- [Required action]
Answer these questions using the text on emloop configuration.
(a) Which two sections of a configuration file are mandatory?
(b) In what form are the remaining parameters passed to the dataset constructor?
(c) Which object is automatically passed to the model in addition to the variables from the configuration?

- [Text provided]
Configuration is a crucial part of emloop linking all the components together with just a few lines of YAML.

If you aren’t comfortable with YAML, JSON documents are supported as well (YAML is actually a superset of JSON). However, JSON does not support advanced features such as anchors or simple comments.

Each configuration file is divided into following sections:

  • dataset
  • model
  • hooks
  • main_loop
  • eval

wherein only dataset and model sections are mandatory.


The dataset section contains, unsurprisingly, the dataset configuration. First of all, one need to specify the fully qualified name of the dataset in the class entry.

All the remaining parameters are passed to the dataset constructor in the form of a string-encoded YAML.

The common dataset arguments can include augmentation setting for the training stream, the data root directory or a batch size, to name but a few.

example dataset configuration
  class: datasets.my_dataset.MyDataset

  data_root: /var/my_data
  batch_size: 16
    rotate: true     # enable random rotations
    blur_prob: 0.05  # probability of blurring

See dataset documentation for more information.


The model section specifies the configuration of the model to be trained. Again, it contains a class that emloop uses for constructing the model.

In addition, inputs and outputs entries are required as well. These arguments define what sources will be obtained from the dataset stream and which will be provided by the model. The remaining parameters are directly passed to the model constructor from where they might (or might not) be used.

For example, an image-processing deep neural network might require the input image resolution, the number of hidden neurons or a learning rate as in the following example:

model configuration with additional parameters
  class: models.my_model.MyModel
  inputs: [image, animal]
  outputs: [prediction, loss, accuracy]

  width: 800
  height: 600
  learning_rate: 0.003
  n_hidden_neurons: 512


Note that in addition to the passed variables from the configuration, the dataset object is automatically passed to the model. Therefore, the model might use attributes and methods of the dataset as well. For example, the dataset might compute the number of target classes and the network can build the classifier in a way that suits the given dataset. Another example from natural language processing would be a number of distinct tokens for which the network train their embeddings.

See model documentation for more information.


The hooks section is optional yet omnipresent. It contains a list of hooks to be registered in the main loop (see main loop documentation) to save your model, terminate the training, visualize results etc.

- [Collected data]
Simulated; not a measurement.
{"formula": "Ba7Sn(BO3)6", "space_group": "R-3", "property": "phonon spectrum", "method": {"name": "harmonic phonons by finite displacements in r²SCAN", "program": "The DFT code for the forces and phonopy 4.13 for the interpolation, with our own scripts for the force constants and sums", "known_error": "In our tests of r²SCAN on insulators without moments, the highest optical frequency at Γ, without any longitudinal shift, was typically 1.3% from the measured one (91 crystals) and the entropy at 298 K 1.2% (62), with nine in ten within about 6 and 4%, but one soft polar mode was 30% too low."}, "notes": ["The force constants are from frozen waves at 4 distinct wavevectors, on a superlattice that is at least 16 Å across.", "The LO–TO splitting is from Born charges and ε∞ found by perturbation theory with r²SCAN.", "The optical frequencies at Γ are without the shift of the longitudinal modes.", "The sums over the modes are given whether or not the crystal survives to each temperature, and leave out anharmonicity and thermal expansion.", "An instability between the calculated wavevectors could be missed, as could a weak one to a uniform strain.", "The Debye temperature is that of a Debye spectrum with the same mean frequency, and can lie far from the usual one, which rests on the sound waves.", "The dispersion's lines are in the reciprocal axes of the conventional cell, and run from Γ up to the wave that doubles the primitive cell. A point with * is interpolated, which is least sure for the lowest branches, and can make a real mode imaginary. At ζ = 0 the longitudinal modes have their shift for that direction. Only the lowest and the highest modes are listed, and … stands for the rest.", "Wavevectors q are in the reciprocal axes of the conventional cell. After ≡ comes the shortest equivalent one.", "The values leave out spin–orbit coupling.", "The remaining notes are on the crystal's structure and ground state.", "The gap in r²SCAN is typically 20 to 30% too narrow, by our tests."], "values": {"has_imaginary_modes": false, "highest_frequency_cm-1": 1345, "optical_frequencies_at_gamma_cm-1": [60, 60, 64, 64, 73, 73, 80, 80, 80, 88, 100, 100, 100, 111, 111, 117, 129, 130, 130, 145, 146, 146, 153, 153, 162, 162, 175, 180, 185, 187, 187, 195, 195, 200, 221, 221, 223, 223, 239, 247, 247, 251, 254, 254, 255, 262, 262, 271, 290, 290, 293, 293, 322, 331, 333, 333, 337, 564, 567, 567, 568, 568, 570, 605, 607, 607, 611, 619, 619, 739, 739, 744, 751, 751, 757, 908, 909, 909, 920, 920, 931, 1131, 1131, 1144, 1176, 1176, 1232, 1296, 1296, 1305, 1305, 1305, 1316], "highest_longitudinal_frequency_at_gamma_cm-1": 1345, "frequencies_at_zone_boundary_cm-1": {"q = (1/2, 0, 1/2)": [45, 47, 50, 54, 60, 64, 64, 68, 76, 79, 82, 83, 86, 95, 96, 107, 111, 114, 115, 119, 123, 134, 135, 143, 146, 158, 158, 160, 168, 171, 176, 178, 189, 194, 196, 201, 204, 218, 218, 220, 226, 243, 246, 251, 252, 256, 259, 262, 262, 271, 287, 295, 297, 302, 306, 316, 332, 335, 343, 346, 564, 566, 567, 570, 571, 571, 603, 607, 607, 615, 617, 620, 739, 741, 747, 752, 754, 755, 908, 909, 911, 921, 922, 931, 1133, 1155, 1156, 1169, 1178, 1246, 1290, 1302, 1306, 1309, 1317, 1332], "q = (0, 1/2, 1) ≡ (1/2, 1/2, 0)": [47, 49, 52, 56, 57, 63, 68, 70, 77, 78, 80, 84, 85, 96, 98, 99, 106, 109, 112, 119, 127, 137, 140, 141, 146, 149, 153, 165, 171, 172, 178, 184, 185, 192, 195, 203, 206, 216, 218, 222, 240, 243, 248, 251, 255, 256, 256, 260, 268, 271, 276, 282, 290, 293, 314, 325, 327, 334, 340, 357, 565, 565, 570, 570, 572, 573, 603, 606, 610, 613, 618, 620, 739, 742, 746, 754, 755, 756, 907, 909, 909, 921, 923, 930, 1136, 1142, 1148, 1160, 1170, 1257, 1291, 1291, 1295, 1312, 1334, 1339], "q = (0, 0, 3/2) ≡ (0, 1, 1/2)": [48, 48, 49, 49, 61, 63, 71, 71, 73, 76, 77, 77, 90, 90, 100, 100, 102, 111, 111, 114, 136, 136, 138, 147, 147, 152, 154, 158, 158, 164, 184, 184, 190, 190, 199, 206, 207, 220, 220, 221, 221, 244, 245, 247, 249, 249, 268, 268, 273, 273, 279, 279, 300, 301, 301, 313, 336, 336, 337, 349, 567, 567, 570, 572, 572, 573, 602, 602, 611, 611, 615, 622, 740, 740, 745, 755, 755, 757, 907, 907, 910, 923, 923, 931, 1142, 1142, 1151, 1164, 1164, 1254, 1284, 1295, 1295, 1310, 1337, 1337]}, "dispersion_cm-1": {"(ζ, 0, 0)": {"ζ = 0": [0, 0, 0, 60, 63, 64, 64, 73, 73, 80, 80, 81, 88, 100, 100, 100, 111, 117, 119, "…", 1232, 1296, 1305, 1305, 1305, 1316, 1345], "ζ = 3/4*": [47, 50, 52, 58, 63, 66, 69, 70, 72, 74, 77, 83, 88, 91, 96, "…", 1293, 1295, 1314, 1332, 1339], "ζ = 3/2": [47, 49, 52, 56, 57, 63, 68, 70, 77, 78, 80, 84, 85, 96, 98, "…", 1291, 1295, 1312, 1334, 1339]}, "(ζ, ζ, 0)": {"ζ = 0": [0, 0, 0, 60, 63, 64, 64, 73, 73, 80, 80, 81, 88, 100, 100, 100, 111, 117, 119, "…", 1232, 1296, 1305, 1305, 1305, 1316, 1345], "ζ = 1/3*": [36, 40, 53, 57, 66, 66, 68, 70, 73, 76, 81, 83, 84, 89, 97, "…", 1294, 1298, 1311, 1330, 1341], "ζ = 1/2": [47, 49, 52, 56, 57, 63, 68, 70, 77, 78, 80, 84, 85, 96, 98, "…", 1291, 1295, 1312, 1334, 1339]}, "(0, 0, ζ)": {"ζ = 0": [0, 0, 0, 60, 60, 64, 66, 73, 73, 80, 80, 80, 91, 100, 100, 100, 111, 111, 117, 130, 130, 143, 145, "…", 1232, 1239, 1296, 1296, 1305, 1305, 1305, 1320], "ζ = 3/4*": [50, 50, 58, 58, 60, 63, 63, 63, 65, 81, 83, 83, 91, 91, 105, 110, 110, 110, 120, 120, 120, 131, "…", 1263, 1292, 1292, 1292, 1318, 1330, 1330], "ζ = 3/2": [48, 48, 49, 49, 61, 63, 71, 71, 73, 76, 77, 77, 90, 90, 100, 100, 102, 111, 111, 114, 136, 136, 138, "…", 1254, 1284, 1295, 1295, 1310, 1337, 1337]}}, "density_of_states": {"bin_width_cm-1": 100, "percent_of_modes": [16, 21, 19, 7, 0, 6, 6, 6, 0, 6, 0, 5, 4, 4]}, "mean_frequency_cm-1": 445, "mean_frequency_by_element_cm-1": {"Ba": 100, "Sn": 207, "B": 880, "O": 448}, "debye_temperature_of_the_mean_frequency_K": 854, "widest_gap_cm-1": 200, "branch_groups": [{"branches": 60, "range_cm-1": [0, 368], "kinetic_energy_percent": {"O": 55, "Ba": 35}}, {"branches": 6, "range_cm-1": [563, 573], "kinetic_energy_percent": {"O": 93}}, {"branches": 6, "range_cm-1": [602, 623], "kinetic_energy_percent": {"O": 88, "B": 11}}, {"branches": 6, "range_cm-1": [739, 757], "kinetic_energy_percent": {"B": 79, "O": 21}}, {"branches": 5, "range_cm-1": [907, 923], "kinetic_energy_percent": {"O": 98}}, {"branches": 1, "range_cm-1": [930, 931], "kinetic_energy_percent": {"O": 100}}, {"branches": 6, "range_cm-1": [1131, 1263], "kinetic_energy_percent": {"B": 71, "O": 29}}, {"branches": 6, "range_cm-1": [1284, 1345], "kinetic_energy_percent": {"B": 74, "O": 26}}], "zero_point_energy_meV_per_atom": 82.8, "vibrational_free_energy_meV_per_atom": {"50 K": 82, "100 K": 80, "200 K": 68, "298 K": 49, "600 K": -43, "1000 K": -216}, "vibrational_entropy_J_per_K_mol_atoms": {"50 K": 2.5, "100 K": 7.2, "200 K": 15.5, "298 K": 21.8, "600 K": 35.6, "1000 K": 47.2}, "isochoric_heat_capacity_J_per_K_mol_atoms": {"50 K": 4.5, "100 K": 9.4, "200 K": 14.5, "298 K": 17.4, "600 K": 21.8, "1000 K": 23.6}, "isochoric_specific_heat_at_298_K_J_per_g_K": 0.388, "mean_on_site_force_constant_N_per_m": {"Ba": 104, "Sn": 410, "B": 594, "O": 284}, "rms_displacement_along_one_axis_at_298_K_Å": {"Ba": 0.099, "Sn": 0.072, "B": 0.089, "O": 0.107}, "rms_displacement_along_one_axis_at_0_K_Å": {"Ba": 0.039, "Sn": 0.032, "B": 0.055, "O": 0.062}, "rms_displacement_by_axis_at_298_K_Å": {"Ba": {"c": 0.097, "perpendicular to c": 0.1}, "Sn": {"c": 0.068, "perpendicular to c": 0.074}, "B": {"c": 0.085, "perpendicular to c": 0.09}, "O": {"c": 0.101, "perpendicular to c": 0.11}}}, "structure": {"cell": {"a": 13.11, "c": 9.603}, "sites": [["Ba", "3a", 0, 0, 0], ["Ba", "18f", 0.0357, 0.4665, 0.3037], ["Sn", "3b", 0, 0, 0.5], ["B", "18f", 0.0571, 0.1913, 0.2518], ["O", "18f", 0.0067, 0.2537, 0.2021], ["O", "18f", 0.0315, 0.1494, 0.3907], ["O", "18f", 0.0383, 0.866, 0.1755]], "relaxed_in": "r²SCAN", "starting_structure": "a measured one from the Crystallography Open Database"}, "ground_state": {"method": "r²SCAN", "program": "dft", "energy_above_hull_meV_per_atom": 0, "magnetic_order": "none"}, "notes_on_the_results": {"notes": ["The zone's boundary is listed only where a wave doubles the cell. The softest mode there has 73% of its kinetic energy on Ba, 14% on O and 10% on Sn. Ba moves furthest."]}, "run_times": {"this_property": ["r²SCAN single point (32 atoms, 32 k-points): 28 s on 4 vCPUs (AMD EPYC).", "r²SCAN single point, 149 runs: from 9 s (32 atoms, 32 k-points) to 50 s (64 atoms, 16 k-points) on 16 vCPUs (AMD EPYC), summing to 67 min.", "r²SCAN DFPT permittivity and Born charges with their ground state (32 atoms, 3×3×3 k-mesh, further k-points of its own for the field's response): 20 s on 16 vCPUs (AMD EPYC).", "phonopy, phonon spectrum and thermal properties from given force constants (32 atoms): 7 s on 4 vCPUs (AMD EPYC).", "phonopy, phonon density of states from given force constants (32 atoms): 3 s on 4 vCPUs (AMD EPYC).", "phonopy, phonon dispersion from given force constants (32 atoms): 2 s on 4 vCPUs (AMD EPYC).", "Together these used 18 vCPU-hours."]}}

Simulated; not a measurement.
{"series": "A free film of polar orthorhombic (Pca2₁) HfO2 with (111) faces, at its crystal's own lattice, with 4 × (O replaced by 2 F) on each face of the cell", "what_changes": "the thickness", "about": "These values are gathered from the members' own records, and the series may have further members that aren't given here. A pair of members is compared in the methods that have both. The methods disagree on it if two put it in opposite orders, each by more than any stated margin, and it's otherwise too close to tell if one is within that margin. Signs are counted likewise. A percentage is null where the mean size is within the margin. Agreement between methods doesn't show that they're right.", "quantities": [{"quantity": "the film's energy over the compound's usual crystal, against free HF and H2O at 0 K, in meV per cation", "methods_and_checks": ["Single points, in VASP unless another code is named, on r²SCAN+rVV10 structures that the learned potential PET-MAD searched, at 0 K with static nuclei. One-shot HSE06 is HSE06's energy and levels on r²SCAN+rVV10's orbitals, without self-consistency. It hasn't been checked against measurements. A search with twice the effort, from another seed, found a lower form, by over 0.02 J/m², in 4 of 34 films with an ending or moved ions that keep their phase. The largest gain was 0.09 J/m², or 8% of their mean surface energy."], "members": [{"member": "2 layers", "note": "It has left its phase, as it was cut. DFT relaxed no start in that phase.", "r²SCAN+rVV10": -654.6, "r²SCAN": -722.1, "PBEsol": -544.3, "LDA": -720.6, "one-shot HSE06": -550.4, "HSE06": -552.0}, {"member": "3 layers", "note": "It has left its phase, as it was cut, and its middle fits the polar orthorhombic (Pca2₁) crystal.", "r²SCAN+rVV10": -390.5, "r²SCAN": -452.5, "PBEsol": -340.0, "LDA": -423.6, "one-shot HSE06": -362.3, "HSE06": -364.1}, {"member": "5 layers", "note": "Its faces have over 11 μC/cm² of uncancelled charge.", "r²SCAN+rVV10": -206.3, "r²SCAN": -237.2, "PBEsol": -161.4, "LDA": -219.0, "one-shot HSE06": -171.7}, {"member": "8 layers", "note": "Its faces have over 11 μC/cm² of uncancelled charge.", "r²SCAN+rVV10": -86.8, "r²SCAN": -101.2, "PBEsol": -55.7, "LDA": -94.7, "one-shot HSE06": -59.7}], "agreement": {"margin": 3.0, "all methods": {"on_each_member's_sign": {"agree": 4, "disagree": 0}, "on_each_pair's_order": {"agree": 6, "disagree": 0}}, "r²SCAN against r²SCAN+rVV10": {"on_each_member's_sign": {"agree": 4, "disagree": 0}, "on_each_pair's_order": {"agree": 6, "disagree": 0}, "mean_difference": -43.7, "mean_absolute_difference_as_percent_of_the_mean_size": 13.1, "mean_absolute_difference_in_changes_between_members_as_percent_of_their_mean_size": 10.1}, "PBEsol against r²SCAN+rVV10": {"on_each_member's_sign": {"agree": 4, "disagree": 0}, "on_each_pair's_order": {"agree": 6, "disagree": 0}, "mean_difference": 59.2, "mean_absolute_difference_as_percent_of_the_mean_size": 17.7, "mean_absolute_difference_in_changes_between_members_as_percent_of_their_mean_size": 12.9}, "LDA against r²SCAN+rVV10": {"on_each_member's_sign": {"agree": 4, "disagree": 0}, "on_each_pair's_order": {"agree": 6, "disagree": 0}, "mean_difference": -29.9, "mean_absolute_difference_as_percent_of_the_mean_size": 8.9, "mean_absolute_difference_in_changes_between_members_as_percent_of_their_mean_size": 10.3}, "one-shot HSE06 against r²SCAN+rVV10": {"on_each_member's_sign": {"agree": 4, "disagree": 0}, "on_each_pair's_order": {"agree": 6, "disagree": 0}, "mean_difference": 48.5, "mean_absolute_difference_as_percent_of_the_mean_size": 14.5, "mean_absolute_difference_in_changes_between_members_as_percent_of_their_mean_size": 12.6}, "HSE06 against r²SCAN+rVV10": {"on_each_member's_sign": {"agree": 2, "disagree": 0}, "on_each_pair's_order": {"agree": 1, "disagree": 0}, "mean_difference": 64.5, "mean_absolute_difference_as_percent_of_the_mean_size": 12.3, "mean_absolute_difference_in_changes_between_members_as_percent_of_their_mean_size": 28.9}}}, {"quantity": "the film's gap, in eV", "methods_and_checks": ["Single points, in VASP unless another code is named, on r²SCAN+rVV10 structures that the learned potential PET-MAD searched, at 0 K with static nuclei. One-shot HSE06 is HSE06's energy and levels on r²SCAN+rVV10's orbitals, without self-consistency. The crystals' ionisation energies in HSE06, one-shot or self-consistent, against 9 from photoemission on oxides and GaN: 7% off on average (our mark is 10%), and 3 are too large in size; the changes between them are 71% off (mark 50%), and 24 of 27 go the right way. This missed our marks. A search with twice the effort, from another seed, found a lower form, by over 0.02 J/m², in 4 of 34 films with an ending or moved ions that keep their phase. The largest gain was 0.09 J/m², or 8% of their mean surface energy. One-shot gaps are wider than self-consistent ones by 10% in TiO2, 33% in CeO2, and within 5% of them in our other compounds that had both."], "members": [{"member": "2 layers", "note": "It has left its phase, as it was cut. DFT relaxed no start in that phase.", "r²SCAN+rVV10": 5.11, "one-shot HSE06": 6.49, "HSE06": 6.37}, {"member": "3 layers", "note": "It has left its phase, as it was cut, and its middle fits the polar orthorhombic (Pca2₁) crystal.", "r²SCAN+rVV10": 4.98, "one-shot HSE06": 6.26, "HSE06": 6.16}, {"member": "5 layers", "note": "Its faces have over 11 μC/cm² of uncancelled charge.", "r²SCAN+rVV10": 4.16, "one-shot HSE06": 5.45}, {"member": "8 layers", "note": "Its faces have over 11 μC/cm² of uncancelled charge.", "r²SCAN+rVV10": 2.63, "one-shot HSE06": 3.91}], "agreement": {"margin": 0.05, "all methods": {"on_each_member's_sign": {"agree": 4, "disagree": 0}, "on_each_pair's_order": {"agree": 6, "disagree": 0}}, "one-shot HSE06 against r²SCAN+rVV10": {"on_each_member's_sign": {"agree": 4, "disagree": 0}, "on_each_pair's_order": {"agree": 6, "disagree": 0}, "mean_difference": 1.31, "mean_absolute_difference_as_percent_of_the_mean_size": 31.0, "mean_absolute_difference_in_changes_between_members_as_percent_of_their_mean_size": 3.8}, "HSE06 against r²SCAN+rVV10": {"on_each_member's_sign": {"agree": 2, "disagree": 0}, "on_each_pair's_order": {"agree": 1, "disagree": 0}, "mean_difference": 1.22, "mean_absolute_difference_as_percent_of_the_mean_size": 24.2, "mean_absolute_difference_in_changes_between_members_as_percent_of_their_mean_size": 61.5}}}, {"quantity": "the energy of the change from the bare film, against free HF and H2O at 0 K, in eV for each (O replaced by 2 F)", "methods_and_checks": ["Single points, in VASP unless another code is named, on r²SCAN+rVV10 structures that the learned potential PET-MAD searched, at 0 K with static nuclei. One-shot HSE06 is HSE06's energy and levels on r²SCAN+rVV10's orbitals, without self-consistency. It hasn't been checked against measurements. A search with twice the effort, from another seed, found a lower form, by over 0.02 J/m², in 4 of 34 films with an ending or moved ions that keep their phase. The largest gain was 0.09 J/m², or 8% of their mean surface energy."], "members": [{"member": "2 layers", "note": "It has left its phase, as it was cut. DFT relaxed no start in that phase.", "r²SCAN+rVV10": -1.823, "r²SCAN": -1.739, "PBEsol": -1.504, "LDA": -1.838, "one-shot HSE06": -1.484, "HSE06": -1.483}, {"member": "3 layers", "note": "It has left its phase, as it was cut, and its middle fits the polar orthorhombic (Pca2₁) crystal.", "r²SCAN+rVV10": -1.83, "r²SCAN": -1.772, "PBEsol": -1.543, "LDA": -1.821, "one-shot HSE06": -1.555, "HSE06": -1.555}, {"member": "5 layers", "note": "Its faces have over 11 μC/cm² of uncancelled charge.", "r²SCAN+rVV10": -1.863, "r²SCAN": -1.8, "PBEsol": -1.55, "LDA": -1.839, "one-shot HSE06": -1.56}, {"member": "8 layers", "note": "Its faces have over 11 μC/cm² of uncancelled charge.", "r²SCAN+rVV10": -1.845, "r²SCAN": -1.78, "PBEsol": -1.537, "LDA": -1.825, "one-shot HSE06": -1.545}], "agreement": {"margin": 0.03, "all methods": {"on_each_member's_sign": {"agree": 4, "disagree": 0}, "on_each_pair's_order": {"agree": 0, "disagree": 0, "too_close_to_tell": 6}}, "r²SCAN against r²SCAN+rVV10": {"on_each_member's_sign": {"agree": 4, "disagree": 0}, "on_each_pair's_order": {"agree": 1, "disagree": 0, "too_close_to_tell": 5}, "mean_difference": 0.0675, "mean_absolute_difference_as_percent_of_the_mean_size": 3.7, "mean_absolute_difference_in_changes_between_members_as_percent_of_their_mean_size": null}, "PBEsol against r²SCAN+rVV10": {"on_each_member's_sign": {"agree": 4, "disagree": 0}, "on_each_pair's_order": {"agree": 1, "disagree": 0, "too_close_to_tell": 5}, "mean_difference": 0.307, "mean_absolute_difference_as_percent_of_the_mean_size": 16.7, "mean_absolute_difference_in_changes_between_members_as_percent_of_their_mean_size": null}, "LDA against r²SCAN+rVV10": {"on_each_member's_sign": {"agree": 4, "disagree": 0}, "on_each_pair's_order": {"agree": 0, "disagree": 0, "too_close_to_tell": 6}, "mean_difference": 0.0095, "mean_absolute_difference_as_percent_of_the_mean_size": 0.9, "mean_absolute_difference_in_changes_between_members_as_percent_of_their_mean_size": null}, "one-shot HSE06 against r²SCAN+rVV10": {"on_each_member's_sign": {"agree": 4, "disagree": 0}, "on_each_pair's_order": {"agree": 1, "disagree": 0, "too_close_to_tell": 5}, "mean_difference": 0.304, "mean_absolute_difference_as_percent_of_the_mean_size": 16.5, "mean_absolute_difference_in_changes_between_members_as_percent_of_their_mean_size": null}, "HSE06 against r²SCAN+rVV10": {"on_each_member's_sign": {"agree": 2, "disagree": 0}, "on_each_pair's_order": {"agree": 0, "disagree": 0, "too_close_to_tell": 1}, "mean_difference": 0.307, "mean_absolute_difference_as_percent_of_the_mean_size": 16.8, "mean_absolute_difference_in_changes_between_members_as_percent_of_their_mean_size": null}}}, {"quantity": "the vacuum's level beside the polarisation's negative face, over that beside its positive one, in eV", "methods_and_checks": ["Single points, in VASP unless another code is named, on r²SCAN+rVV10 structures that the learned potential PET-MAD searched, at 0 K with static nuclei. One-shot HSE06 is HSE06's energy and levels on r²SCAN+rVV10's orbitals, without self-consistency. It hasn't been checked against measurements. A search with twice the effort, from another seed, found a lower form, by over 0.02 J/m², in 4 of 34 films with an ending or moved ions that keep their phase. The largest gain was 0.09 J/m², or 8% of their mean surface energy."], "members": [{"member": "2 layers", "note": "It has left its phase, as it was cut. DFT relaxed no start in that phase.", "r²SCAN+rVV10": 0.26, "r²SCAN": 0.26, "PBEsol": 0.25, "LDA": 0.24}, {"member": "3 layers", "note": "It has left its phase, as it was cut, and its middle fits the polar orthorhombic (Pca2₁) crystal.", "r²SCAN+rVV10": -0.42, "r²SCAN": -0.42, "PBEsol": -0.39, "LDA": -0.39}, {"member": "5 layers", "note": "Its faces have over 11 μC/cm² of uncancelled charge.", "r²SCAN+rVV10": 1.38, "r²SCAN": 1.38, "PBEsol": 1.24, "LDA": 1.23}, {"member": "8 layers", "note": "Its faces have over 11 μC/cm² of uncancelled charge.", "r²SCAN+rVV10": 2.36, "r²SCAN": 2.36, "PBEsol": 2.13, "LDA": 2.11}], "agreement": {"margin": 0.05, "all methods": {"on_each_member's_sign": {"agree": 4, "disagree": 0}, "on_each_pair's_order": {"agree": 6, "disagree": 0}}, "r²SCAN against r²SCAN+rVV10": {"on_each_member's_sign": {"agree": 4, "disagree": 0}, "on_each_pair's_order": {"agree": 6, "disagree": 0}, "mean_difference": 0.0, "mean_absolute_difference_as_percent_of_the_mean_size": 0.0, "mean_absolute_difference_in_changes_between_members_as_percent_of_their_mean_size": 0.0}, "PBEsol against r²SCAN+rVV10": {"on_each_member's_sign": {"agree": 4, "disagree": 0}, "on_each_pair's_order": {"agree": 6, "disagree": 0}, "mean_difference": -0.0875, "mean_absolute_difference_as_percent_of_the_mean_size": 9.3, "mean_absolute_difference_in_changes_between_members_as_percent_of_their_mean_size": 9.6}, "LDA against r²SCAN+rVV10": {"on_each_member's_sign": {"agree": 4, "disagree": 0}, "on_each_pair's_order": {"agree": 6, "disagree": 0}, "mean_difference": -0.0975, "mean_absolute_difference_as_percent_of_the_mean_size": 10.2, "mean_absolute_difference_in_changes_between_members_as_percent_of_their_mean_size": 10.3}}}, {"quantity": "the polar shift in the film's middle, as a percentage of the crystal's", "methods_and_checks": ["Single points, in VASP unless another code is named, on r²SCAN+rVV10 structures that the learned potential PET-MAD searched, at 0 K with static nuclei. One-shot HSE06 is HSE06's energy and levels on r²SCAN+rVV10's orbitals, without self-consistency. It hasn't been checked against measurements. A search with twice the effort, from another seed, found a lower form, by over 0.02 J/m², in 4 of 34 films with an ending or moved ions that keep their phase. The largest gain was 0.09 J/m², or 8% of their mean surface energy."], "members": [{"member": "2 layers", "note": "It has left its phase, as it was cut. DFT relaxed no start in that phase."}, {"member": "3 layers", "note": "It has left its phase, as it was cut, and its middle fits the polar orthorhombic (Pca2₁) crystal."}, {"member": "5 layers", "note": "Its faces have over 11 μC/cm² of uncancelled charge.", "r²SCAN+rVV10": 73.0}, {"member": "8 layers", "note": "Its faces have over 11 μC/cm² of uncancelled charge.", "r²SCAN+rVV10": 77.0}]}]}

- [Response to this task]
(a) The dataset and model sections.
(b) In the form of a string-encoded YAML.
(c) The dataset object.